UK construction output is predicted to fall by 4.7% this year with house building and RMI feared to be the worst hit before recovering with a marginal growth of just 0.6% next year, according to the newly published Construction Products Association’s Construction Industry Forecasts.

Private housing is predicted to be the sector most affected by the downturn, with output in 2023 forecast to experience an 11.0% fall as housebuilders focus on completing existing developments rather than starting new sites.

Plus, the report continues, there is now a less friendly government policy environment for housebuilders, given the end of Help to Buy, the Residential Property Developer Tax and the Building Safety Levy. 

“Private housing RMI output was driven to historic high levels in 2021 due to increased working from home and a ‘race for space’”, the report continues, “With falling real wages, poor consumer confidence and double-digit construction cost inflation, many homeowners were quick to start delaying smaller, discretionary improvements work and output has been falling since March 2022. Larger improvements work, however, continued last year as households had pencilled in the finance for it at the start of 2022. Given further expected falls in real wages and increases in mortgage payments for many households this year, a further decline in private housing RMI output of 9.0% is forecast in 2023. 

“…Unsurprisingly, however, one area of private housing RMI that continues to remain strong is energy-efficiency retrofit; given homeowner concerns over energy prices, insulation and solar panel installations activity is currently buoyant.”

CPA Economics Director Noble Francis summed up: “The construction industry has enjoyed a buoyant two years since the first national lockdown largely shuttered the industry back in Spring 2020 and activity still remains high for the moment. Overall, however, construction output is forecast to fall by 4.7% this year. It is worth keeping in mind the broader context that this is not 2008 and the decline is nowhere near the fall in output that occurred in the last recession. Looking back 15 years ago, construction output fell by 15.3% over two years during the global financial crisis.”

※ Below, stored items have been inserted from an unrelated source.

A fitted model's guesses for known or invented materials:

a-As25S52Se23 was studied in an ML model of a learned potential, where its density (d) equals 3.11 g cm⁻³.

Crystal; Functional; Remark; Schottky barrier to the conduction band [eV]
YPt3/6H-SiC(000-1) interface; ML-r2SCAN with HSE06 band edges; this method failed a lab check; 1.0
VRh/AlGaAs2(110) interface; ML-r2SCAN with HSE06 band edges; this method failed a lab check; 0.8
Er5Si3/Si(001) interface, with Bi segregated at the interface; ML-r2SCAN with HSE06 band edges; "this method failed a lab check; 4f levels left out"; 0.2
Hf2Ga on AlP(110); ML-r2SCAN with HSE06 band edges; this method failed a lab check; 0.5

“Private housing and private housing RMI, two of the three largest construction sectors, are highly dependent on the wider UK economy, interest rates, real wages and consumer confidence. So, as the UK economy falls into recession, interest rates rise, real wages fall and consumer confidence remains poor, construction output will fall sharply in these sectors. These falls will be partially offset by continued growth in infrastructure but that means that it is more important than ever that government maintains its commitments to meeting its own targets by investing in levelling up, its infrastructure pipeline and transitioning to Net Zero.”